SEC’s Proposed Amendments to Rule 147 and 504 to Facilitate New Intrastate Crowdfunding and the Sale of Regional Securities Offerings

SEC Staff Proposes Amendments to Rules 147 and Reg. D.,504

SEC Staff Proposes Amendments to Securities Rules 147 and Reg. D. 504

 By Robert Hoskins

 SEC’s Proposed Actions for Title III Crowdfunding

The Securities and Exchange Commission is considering whether to propose amendments to Securities Act Rule 147 and Rule 504 of Regulation D.  The proposed amendments would be part of the Commission’s efforts to assist smaller companies with capital formation consistent with its investor protection mission.

Proposed Title III Crowdfunding Amendments

Proposed Amendments to Rule 147

The proposed amendments would modernize Rule 147 to permit companies to raise money from investors within their state without concurrently registering the offers and sales at the federal level.  The proposed amendments to Rule 147 would, among other things:

  • Eliminate the restriction on offers, while continuing to require that sales be made only to residents of the issuer’s state or territory.
  • Refine what it means to be an intrastate offering and ease some of the issuer eligibility requirements in the current rule.
  • Limit the availability of the exemption to offerings that are registered in-state or conducted under an exemption from state law registration that limits the amount of securities an issuer may sell to no more than $5 million in a 12-month period and imposes an investment limitation on investors.

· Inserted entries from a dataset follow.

Simulation summary

According to r²SCAN, Mo2Ni (I4/mcm) (-1.6% biaxial strain in the (001) plane) has a strain component in the direction normal to (001) of 1.580 %.
According to r²SCAN, CrPt2In (P4/mmm) (+2.4% biaxial strain in the (001) plane) has a strain component in the direction normal to (001) of -2.928 %.
According to r²SCAN, BeAg₂SnSe₄ (#121) (+1% biaxial strain in the (001) plane) has a strain component in the direction normal to (001) of -1.125 %.
At the GGA-PBEsol level, MnNi₂As (#123) (-2.4% biaxial strain in the (001) plane) shows a strain component in the direction normal to (001) of 2.273 %.
At the GGA-PBEsol level, WFe₂Ni (#123) (+1.6% biaxial strain in the (001) plane) shows a strain component in the direction normal to (001) of -2.114 %.
At the r²SCAN level, Ta₂WGe₂ (#127) (+1.5% biaxial strain in the (001) plane) shows a strain component in the direction normal to (001) of -1.551 %.
At the r²SCAN level, Ti2MnIr2PdAl2 (P-4m2) (+2.4% biaxial strain in the (001) plane) shows a strain component in the direction normal to (001) of -2.661 %.
At the r²SCAN level, Ta₂Nb₅ (#139) (-2% biaxial strain in the (001) plane) shows a strain component in the direction normal to (001) of 2.263 %.
At the r²SCAN level, Sr₄Au₃Sb (#139) (-2% biaxial strain in the (001) plane) shows a strain component in the direction normal to (001) of 1.553 %.
At the r²SCAN level, ZrNi₂In₅ (#139) (+1.5% biaxial strain in the (001) plane) shows a strain component in the direction normal to (001) of -1.398 %.
According to GGA-PBEsol, fct CoPt (-0.75% biaxial strain in the (001) plane) has a strain component in the direction normal to (001) of 0.771 %.
At the r²SCAN level, Ru2Cu7Al3 (I-4m2) (+2% biaxial strain in the (001) plane) shows a strain component in the direction normal to (001) of -3.403 %.
At the HSE level, ordered Cs₀.₅Na₀.₅Br (#129) (+0.75% biaxial strain in the (001) plane) shows a strain component in the direction normal to (001) of -0.273 %.
According to HSE, K2BaIrO4 (I-4m2) (-1% biaxial strain in the (001) plane) has a strain component in the direction normal to (001) of 0.616 %.
At the HSE level, chalcopyrite CdSnP2 (I-42d) (-1.5% biaxial strain in the (001) plane) shows a strain component in the direction normal to (001) of 1.669 %.
At the GGA-PBEsol level, CoPt₆In (#123) (-0.5% biaxial strain in the (001) plane) (remark: not the ground state) shows a strain component in the direction normal to (001) of 0.647 %.
According to r²SCAN, IrCuZnGa (#119) (+2.4% biaxial strain in the (001) plane) has a strain component in the direction normal to (001) of -3.664 %.
According to r²SCAN, Ta3Ru (P4/mmm) (-1.5% biaxial strain in the (001) plane) has a strain component in the direction normal to (001) of 1.565 %.
According to r²SCAN, Fe₄TiSi₃ (#123) (+1% biaxial strain in the (001) plane) has a strain component in the direction normal to (001) of -0.541 %.
According to r²SCAN, Zr₄MoN₄ (#87) (+1.5% biaxial strain in the (001) plane) has a strain component in the direction normal to (001) of -0.542 %.
At the GGA-PBEsol level, CeSF (#129) (-0.75% biaxial strain in the (001) plane) shows a strain component in the direction normal to (001) of 0.679 %.
According to r²SCAN, Ag₃Cu₄ (#139) (-2% biaxial strain in the (001) plane) has a strain component in the direction normal to (001) of 3.702 %.
At the HSE level, LiSr2AuO4 (P4/mmm) (+1% biaxial strain in the (001) plane) shows a strain component in the direction normal to (001) of -0.350 %.
According to r²SCAN, Sc2TiNbGe2 (P-4m2) (-3% biaxial strain in the (001) plane) has a strain component in the direction normal to (001) of 1.813 %.
At the GGA-PBEsol level, CoPd₂Zn (#99) (+0.75% biaxial strain in the (001) plane) shows a strain component in the direction normal to (001) of -1.222 %.
At the r²SCAN level, AgCu2GaTe4 (I-42m) (+2% biaxial strain in the (001) plane) shows a strain component in the direction normal to (001) of -2.803 %.
At the HSE level, K2NiF4-type Ca2GeO4 (I4/mmm) (-1.5% biaxial strain in the (001) plane) shows a strain component in the direction normal to (001) of 1.092 %.
According to r²SCAN, FeSi₅ (#140) (-3% biaxial strain in the (001) plane) has a strain component in the direction normal to (001) of 1.405 %.
At the r²SCAN level, Ag₂Bi₂ZrO₄Se₂ (#139) (-1.5% biaxial strain in the (001) plane) shows a strain component in the direction normal to (001) of 1.181 %.
According to GGA-PBEsol, FeTi2Ga2 (P4/mbm) (-1.5% biaxial strain in the (001) plane) has a strain component in the direction normal to (001) of 1.514 %.
According to r²SCAN, Pd₂CuGa (#123) (+0.8% biaxial strain in the (001) plane) has a strain component in the direction normal to (001) of -1.095 %.
At the GGA-PBEsol level, Co₂Ni₉As (#123) (-1.6% biaxial strain in the (001) plane) shows a strain component in the direction normal to (001) of 1.841 %.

Proposed Amendments to Rule 504

The proposed amendments to Rule 504 of Regulation D would increase the aggregate amount of securities that may be offered and sold under Rule 504 in any 12-month period from $1 million to $5 million and disqualify certain bad actors from participation in Rule 504 offerings.  The proposed rules would facilitate capital formation and increase investor protection in such offerings.